» **EXERCISE PROMPT**:
Check each line of the entries below for the word "Compound", and copy the lines that have it.

** Opening DATASET CONTENT block **

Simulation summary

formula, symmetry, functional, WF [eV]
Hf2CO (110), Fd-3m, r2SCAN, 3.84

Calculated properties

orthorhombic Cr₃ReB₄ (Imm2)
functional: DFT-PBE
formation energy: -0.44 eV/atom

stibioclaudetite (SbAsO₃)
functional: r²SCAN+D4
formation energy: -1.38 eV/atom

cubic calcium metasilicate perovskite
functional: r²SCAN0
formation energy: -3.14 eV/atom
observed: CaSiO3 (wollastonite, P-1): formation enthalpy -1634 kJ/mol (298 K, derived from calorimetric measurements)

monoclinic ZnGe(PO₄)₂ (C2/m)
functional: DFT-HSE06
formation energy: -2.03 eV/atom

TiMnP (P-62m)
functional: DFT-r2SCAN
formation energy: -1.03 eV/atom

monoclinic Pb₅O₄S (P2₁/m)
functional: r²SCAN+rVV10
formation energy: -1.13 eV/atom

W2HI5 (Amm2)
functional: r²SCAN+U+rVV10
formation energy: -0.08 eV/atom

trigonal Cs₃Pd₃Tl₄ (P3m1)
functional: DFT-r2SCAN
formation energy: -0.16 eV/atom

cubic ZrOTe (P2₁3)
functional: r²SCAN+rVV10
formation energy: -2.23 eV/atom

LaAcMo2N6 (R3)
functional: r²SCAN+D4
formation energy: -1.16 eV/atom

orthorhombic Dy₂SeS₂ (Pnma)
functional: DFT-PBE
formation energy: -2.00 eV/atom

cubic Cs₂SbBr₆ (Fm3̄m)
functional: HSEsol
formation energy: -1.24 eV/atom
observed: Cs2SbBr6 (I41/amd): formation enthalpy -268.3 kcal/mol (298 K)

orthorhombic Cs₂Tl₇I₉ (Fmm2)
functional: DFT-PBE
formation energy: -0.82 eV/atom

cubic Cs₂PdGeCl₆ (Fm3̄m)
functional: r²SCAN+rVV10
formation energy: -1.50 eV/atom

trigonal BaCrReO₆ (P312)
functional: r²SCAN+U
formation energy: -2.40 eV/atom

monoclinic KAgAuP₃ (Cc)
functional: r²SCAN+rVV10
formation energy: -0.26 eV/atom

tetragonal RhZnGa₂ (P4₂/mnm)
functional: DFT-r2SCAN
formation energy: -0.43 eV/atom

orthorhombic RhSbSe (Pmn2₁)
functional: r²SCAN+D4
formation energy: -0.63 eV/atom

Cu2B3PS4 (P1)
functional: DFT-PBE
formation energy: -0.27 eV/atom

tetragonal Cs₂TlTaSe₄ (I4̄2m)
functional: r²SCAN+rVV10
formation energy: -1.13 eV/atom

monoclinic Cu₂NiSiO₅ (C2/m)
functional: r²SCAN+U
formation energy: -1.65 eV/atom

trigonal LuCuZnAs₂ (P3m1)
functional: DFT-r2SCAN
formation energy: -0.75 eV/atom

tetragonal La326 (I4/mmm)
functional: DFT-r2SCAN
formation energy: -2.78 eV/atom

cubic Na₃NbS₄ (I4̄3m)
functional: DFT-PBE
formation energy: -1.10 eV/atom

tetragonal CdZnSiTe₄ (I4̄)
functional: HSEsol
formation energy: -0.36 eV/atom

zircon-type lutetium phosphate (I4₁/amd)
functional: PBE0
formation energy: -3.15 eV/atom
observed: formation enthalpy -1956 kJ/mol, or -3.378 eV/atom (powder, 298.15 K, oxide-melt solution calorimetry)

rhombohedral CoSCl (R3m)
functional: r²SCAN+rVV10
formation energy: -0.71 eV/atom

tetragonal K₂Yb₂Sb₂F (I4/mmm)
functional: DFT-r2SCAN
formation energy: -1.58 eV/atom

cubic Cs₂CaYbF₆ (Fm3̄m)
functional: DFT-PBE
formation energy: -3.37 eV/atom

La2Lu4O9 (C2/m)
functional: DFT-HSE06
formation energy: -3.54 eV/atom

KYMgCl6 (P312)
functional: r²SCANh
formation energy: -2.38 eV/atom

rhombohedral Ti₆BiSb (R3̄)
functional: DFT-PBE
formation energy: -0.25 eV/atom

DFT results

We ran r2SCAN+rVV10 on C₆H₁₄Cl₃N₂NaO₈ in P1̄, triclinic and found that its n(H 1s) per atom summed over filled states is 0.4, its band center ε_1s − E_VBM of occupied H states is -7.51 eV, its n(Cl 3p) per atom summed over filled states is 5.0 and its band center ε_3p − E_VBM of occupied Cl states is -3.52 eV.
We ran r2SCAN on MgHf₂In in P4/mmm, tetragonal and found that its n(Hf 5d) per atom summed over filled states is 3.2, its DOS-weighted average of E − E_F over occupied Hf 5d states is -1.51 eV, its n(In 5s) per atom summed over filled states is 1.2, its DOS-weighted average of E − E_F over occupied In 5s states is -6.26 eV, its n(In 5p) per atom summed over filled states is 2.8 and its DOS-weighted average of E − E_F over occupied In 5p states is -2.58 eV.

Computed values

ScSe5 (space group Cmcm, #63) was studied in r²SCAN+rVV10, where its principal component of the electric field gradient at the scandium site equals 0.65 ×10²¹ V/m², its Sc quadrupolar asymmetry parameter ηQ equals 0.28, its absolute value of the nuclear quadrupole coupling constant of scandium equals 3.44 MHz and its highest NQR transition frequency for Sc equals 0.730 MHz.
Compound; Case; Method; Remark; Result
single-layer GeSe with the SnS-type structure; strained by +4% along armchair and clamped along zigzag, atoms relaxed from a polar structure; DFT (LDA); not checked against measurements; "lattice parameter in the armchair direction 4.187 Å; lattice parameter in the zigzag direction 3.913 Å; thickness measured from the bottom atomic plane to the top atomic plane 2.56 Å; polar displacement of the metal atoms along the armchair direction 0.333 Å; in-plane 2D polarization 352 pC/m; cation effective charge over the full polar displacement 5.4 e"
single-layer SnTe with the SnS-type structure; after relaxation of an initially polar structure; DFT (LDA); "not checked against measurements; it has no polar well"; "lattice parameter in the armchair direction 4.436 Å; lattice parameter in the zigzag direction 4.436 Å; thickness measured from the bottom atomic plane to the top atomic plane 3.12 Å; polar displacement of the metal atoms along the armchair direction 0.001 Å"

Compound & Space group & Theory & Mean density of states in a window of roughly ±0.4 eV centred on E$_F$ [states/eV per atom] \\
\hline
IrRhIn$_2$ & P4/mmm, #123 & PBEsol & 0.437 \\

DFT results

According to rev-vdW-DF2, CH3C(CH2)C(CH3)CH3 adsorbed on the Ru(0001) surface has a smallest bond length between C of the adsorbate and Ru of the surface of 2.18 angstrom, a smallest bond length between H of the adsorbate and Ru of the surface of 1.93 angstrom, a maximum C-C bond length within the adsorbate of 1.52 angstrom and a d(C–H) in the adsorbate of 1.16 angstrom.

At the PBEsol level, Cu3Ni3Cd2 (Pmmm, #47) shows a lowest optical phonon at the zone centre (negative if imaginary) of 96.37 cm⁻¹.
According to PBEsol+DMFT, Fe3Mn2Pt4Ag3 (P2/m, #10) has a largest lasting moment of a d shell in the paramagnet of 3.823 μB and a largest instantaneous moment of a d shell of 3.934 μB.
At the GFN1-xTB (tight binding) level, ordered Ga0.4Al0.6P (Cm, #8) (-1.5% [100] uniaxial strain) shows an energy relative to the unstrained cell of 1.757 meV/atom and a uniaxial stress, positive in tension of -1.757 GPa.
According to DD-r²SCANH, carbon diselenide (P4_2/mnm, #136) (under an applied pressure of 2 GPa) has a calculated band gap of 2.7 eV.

** Closing DATASET CONTENT block **

» **ANSWER**:
Compound; Case; Method; Remark; Result
Compound & Space group & Theory & Mean density of states in a window of roughly ±0.4 eV centred on E$_F$ [states/eV per atom] \\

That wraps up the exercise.